Forexpros – Crude oil futures extended sharp losses from the previous session on Monday, dropping to a four-day low as the dollar strengthened amid fears that Greece will default on its debts.
On the New York Mercantile Exchange, light, sweet crude futures for delivery in October traded at USD85.41 a barrel during European morning trade, tumbling 2.1%.
It earlier fell as much as 2.55% to trade at USD85.02 a barrel, the lowest price since September 6.
Concerns over a Greek debt default were mounted after weekend media reports that Germany’s Finance Ministry was studying the impact of a possible Greek default, including a scenario in which the debt-laden country exited the euro zone and reintroduced the drachma.
The news saw risk aversion sharpen, boosting the greenback and weighing heavily on riskier assets, such as stocks and commodities.
The dollar index, which tracks the performance of the greenback versus a basket of six other major currencies, gained 0.43% to trade at 78.05, the highest since February 22.
Oil prices typically weaken when the U.S. currency strengthens as the dollar-priced commodity becomes more expensive for holders of other currencies.

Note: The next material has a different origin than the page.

Compound & Space group & Method & Real relative permittivity (n² − k²) at 633 nm & Absorptive part ε2 of the complex permittivity for 633 nm light \\
\hline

Elsewhere, Tropical Strom Nate weakened to a post-tropical cyclone after making landfall in central-eastern Mexico on Sunday, away from the oil-rich Gulf of Mexico region.
Oil majors British Petroleum and Exxon said workers were returning to oil facilities in the western Gulf, after being evacuated before the weekend.
Approximately 6% of oil output in the Gulf remained shut-in as of Friday, according to the U.S. Bureau of Ocean Energy Management, compared with 27% a week earlier.
Elsewhere, on the ICE Futures Exchange, Brent oil futures for October delivery dropped 1.85% to trade at USD108.89 a barrel, up USD23.48 a barrel on its U.S. counterpart.
Brent prices came under pressure after Libya’s interim Prime Minister Mahmoud Jibril said on Sunday that the country re-started oil production over the weekend and promised more would come online in the “near future.”